I do get quite a bee in my bonnet when it comes to YA historical fiction. I get sent a lot of it for review because I am a history teacher and I have found of late that some of the stuff out there is just too weighty and too boring to engage youngsters especially things written about historical events pre 19th century. What I loved about VIII is that it the author seems to know the age range she is writing for (which always helps) and uses story telling in an engaging and effective manner to put across historical events in a way which would be entertaining for teens.
The first thing I liked about the book is that it gave the reader a real sense of historical period and what it would have been like for the main characters to live through the time period without overburdening the reader with lots and lots of tiny and somewhat irrelevant details which can get dull quickly.
If you ask any child to tell you something about Henry VIII they will say one of two things - he was very fat or he had lots of wives which really only scratches the surface. I loved how this book looks more broadly at Henry's life as a whole and considers in more detail his earlier life when he was this gorgeous all powerful ruler. I also liked the sections where it looked in detail at Henry's younger life before he became 1st in line to the throne and showed how he was treated by his family because of this. Yes this book does go through Henry's wives and yes he does become fat but that isn't the sole focus of this book which is what I liked and the reason why I made the comparison The Tudors TV series as it is the only other thing I can think of that has also given a more broad view of Henry's life rather than the more narrow interpretations which are usually given.
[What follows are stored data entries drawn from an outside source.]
Relaxed structures: MgCdZn3O5

One point defect at a time was put into MgCdZn3O5: Zn vacancy (site 2 of 3); Cd-on-Zn antisite (site 3 of 3). The perfect cell has 30 atoms. Its lattice was held, and the atoms relaxed.

MgCdZn3O5 (Cm), relaxed in GAM (VASP):
{"group": "Cm", "cell": {"a": 11.168, "b": 3.364, "c": 8.268, "beta": 119.44}, "sites": [["Cd", "2a", 0.1001, 0.5, 0.4007], ["Mg", "2a", 0.4928, 0.5, 0.9855], ["O", "2a", 0.1082, 0.5, 0.676], ["O", "2a", 0.1916, 0, 0.0524], ["O", "2a", 0.3186, 0.5, 0.4555], ["O", "2a", 0.4, 0, 0.8479], ["O", "2a", 0.4811, 0.5, 0.2159], ["Zn", "2a", 0.2068, 0, 0.8158], ["Zn", "2a", 0.2938, 0.5, 0.1936], ["Zn", "2a", 0.4069, 0, 0.6067]]}

A neutral Zn vacancy (site 2 of 3) in MgCdZn3O5 (Cm), 30-atom cell, spin-polarized, relaxed in r2SCAN (VASP):
29
Lattice="5.462 4.9294 -0.0071 -5.462 4.9294 0.0071 -3.9815 0 7.0444" pbc="T T T"
O 1.929 3.286 0.347
O -3.627 5.144 0.277
O 1.835 6.358 0.27
Zn 2.435 4.918 1.377
Zn -3.027 6.584 1.384
O -0.847 3.286 1.526
O 4.378 4.892 1.538
O -1.084 6.61 1.546
Cd -0.537 1.642 2.825
Cd -0.537 4.93 2.825
Cd -0.396 8.216 2.85
O 1.675 4.917 3.208
O -3.787 6.585 3.215
O -3.789 3.286 3.421
Zn -3.427 1.606 4.272
Zn -3.427 4.967 4.272
Zn -3.421 8.216 4.268
O -1.509 1.628 4.773
O -1.509 4.945 4.773
O -1.514 8.216 4.772
Zn -0.994 3.286 5.713
Zn -6.472 4.906 5.797
Zn -1.01 6.596 5.789
O -4.509 1.627 5.931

Another reason why I liked this book and thought it would be engaging for teens is that it really did capture the drama of the period with all the political intrigue that would have surrounded Henry as he threw his weight around trying to get his own way in areas such as his marriages and religion, when trying to wage wars with France and at home in the way he ruled his country in the ruthless manner he did.
Definitely a book I would highly recommend both as blogger and a history teacher. A brilliant example of how Historical Fiction can be used to engage people with historical events and personalities.